The bottom shot has potential as well. I would have liked to have seen the cropping a bit tighter on the bird - this might be the limit of your lens though - and a vertical format would probably help here. As Chris indicates, the 'hot' overexposed water in the foregroud is a distraction.
You're on the right track though and you've picked a subject here that you can easily return to to improve your technique. I'd suggest finding the best background first - something colourful or a different tone to the bird that'll make it really stand out - but do consider an area that's not too bright or dark, so you can concentrate on composition rather than worrying too much about exposure. Arm yourself with some duck grub, and you can easily encourage the birds to the area you want to photograph them in.

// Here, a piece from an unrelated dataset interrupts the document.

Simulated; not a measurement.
{"title": "Selective deposition: binding and first reactions of SiH(NMe₂)₃ [tris(dimethylamino)silane] on amorphous SiO₂ with 4.1 OH per nm²", "notation": "A star marks what is bound to the surface. NMe₂ is dimethylamido.", "series": [{"series": "Selective deposition: SiH(NMe₂)₃ [tris(dimethylamino)silane] on each surface", "what_changes": "the surface"}, {"series": "Selective deposition: each precursor on amorphous SiO₂ with 4.1 OH per nm²", "what_changes": "the precursor"}], "method": {"slab": "The slab was cut from a glass that the learned potential PET-MAD-S 1.6 quenched from the melt, and that r²SCAN+rVV10 relaxed to zero stress. Its lower part is held, and the cut bonds there are capped with H or OH. That potential chose which silanols to condense, and annealed the top, and r²SCAN+rVV10 then chose among several forms. For this record DFT relaxed all but the 34 held atoms of the slab's 101 (Si₂₉H₁₂O₆₀), in a periodic cell of 12.05 by 12.04 Å at 91° (1.45 nm²) that is 32.5 Å high.", "dft": "Plane-wave PAW DFT, with a cutoff of 540 eV (around which the plane waves fade out), the Γ point alone, Gaussian smearing of 0.01 eV and a dipole correction. Each gas is one molecule in a box, at the same cutoff. Structures were converged on r²SCAN+rVV10's own forces, to 0.03 eV/Å unless a doubt says otherwise, by our optimiser, in which a learned potential only chooses the next point. Each energy is then a single point with a search for lower electronic states, magnetic ones included. The values in HSE06-D3(BJ), optB88-vdW, rev-vdW-DF2 and ωB97M-V are such single points on r²SCAN+rVV10's structures, and not those methods' own minima or saddles.", "search_for_poses": "Poses of the whole molecule were proposed by the learned potential PET-MAD-S 1.6.0 and another learned potential, from 240 starts and by brief heating. DFT relaxed 6 of the lowest. The bound state is the lowest that stayed whole, of those and of the reactions' own starts, and a lower one may exist.", "search_for_reactions": "The sorts of reaction were chosen by rule, from the molecule's groups and the face's sites. Each was searched with the potential PET-MAD (PET-MAD-S 1.6, learned from r²SCAN without spin), with D3(BJ) added, from many docked starts at a few sites of each kind and from the lowest poses, by climbing from half-made bonds and by driving them. A second search with a learned potential proposed further paths. DFT followed the likeliest paths of the likeliest sorts, going by their tops and by how firmly their products are held. A product is its own path's, and a lower one may lie at another site. A saddle has a negative curvature in DFT, and was followed down on both sides. No barrier was searched for between the gas, the bound state and a path's own start, unless its outcome or doubts say so. A lower path, or another reaction altogether, may exist.", "warnings": "The optimiser's points go through the program's interface for dynamics, which can warn of a trajectory's energy whenever the search jumps to an unrelated structure. A real change of electronic state at a given structure shows against its single point, and is then listed as a doubt.", "states": "All of these are r²SCAN+rVV10's, unless a key names another method. An atom's number is its place in the cell, and a bonded neighbour is any atom within about 1.3 times the sum of the covalent radii, which at a saddle can be a mere contact. Energies count from the surface before the step, with any arriving gas far away. An imaginary wavenumber is from DFT's curvature along a direction that the optimiser's model gave, so its size is a lower limit. A slab's gap and edges are those of the whole thin slab at its k-points, surface states and underside included, so they aren't the material's own. Where a molecule has no bound empty level, its LUMO is a state of its box. The dipole is the whole cell's, and is positive where its positive end is on top. Lists of vibrations hold the other atoms still, and so can give a smaller imaginary one. Positions are those of the molecule and the atoms that hold it, with the vacuum along +z."}, "known_errors": ["This method's transition states missed our check against measurements: r²SCAN+rVV10 put 18 of 19, mostly of small molecules on silicon and metals, lower against the gas than experiments do, and was off by 0.38 eV on average (76% of their mean size, or 3.7 decades in a rate at 250 °C), and rev-vdW-DF2 by 0.30 eV (59%). A second check judged r²SCAN+rVV10's mean errors by pass marks that we fixed beforehand. Its measurements are mostly of small molecules, and its desorptions mostly of weakly bound ones, near 200 K. The 55 free-energy barriers to desorption from metals were 22% off, mostly too high, which passes, but is no better than guessing one value for all (rev-vdW-DF2 was 30% off, mostly too low, and misses). Without Au and Ag r²SCAN+rVV10's error is 32%, which would miss. The 31 on bare oxides and graphite were 18% off, which passes (rev-vdW-DF2 was 29% off, and misses). The 20 prefactors of desorption were 1.5 decades off, mostly too high, which only just passes, but is no better than guessing one value for all. The 16 free-energy barriers to a first reaction on metals were 26% off, mostly too low, which misses (rev-vdW-DF2 was 26% off, mostly too low, and misses). In r²SCAN+rVV10,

If you're shooting with a digital SLR, use a tripod to stay focused on the photogenic area you've pinpointed. Try and shoot with both eyes open as well - your 'free' eye will allow you to spot any other birds that are about to skim into the frame and potentially take attention away from your main subject.
I agree with Marcus and the others. The one thing I would mention about the 2nd shot is that the duck is to central in the frame, you need more space on the left or less on the right. With birds you almost always need to leave room for the bird to look, swim or fly into.
Some bloody good advice on here WK... At the risk of repeating what's been said, number 2 is deffo the best - Tighter and better exposed.
All three have the individual components to make an award winning image if they were married together - Action, composition and animal behavior. It's the Holy Grail all nature photographers seek! Great start to your portfolio, keep up the good stuff and show us some more from another shoot!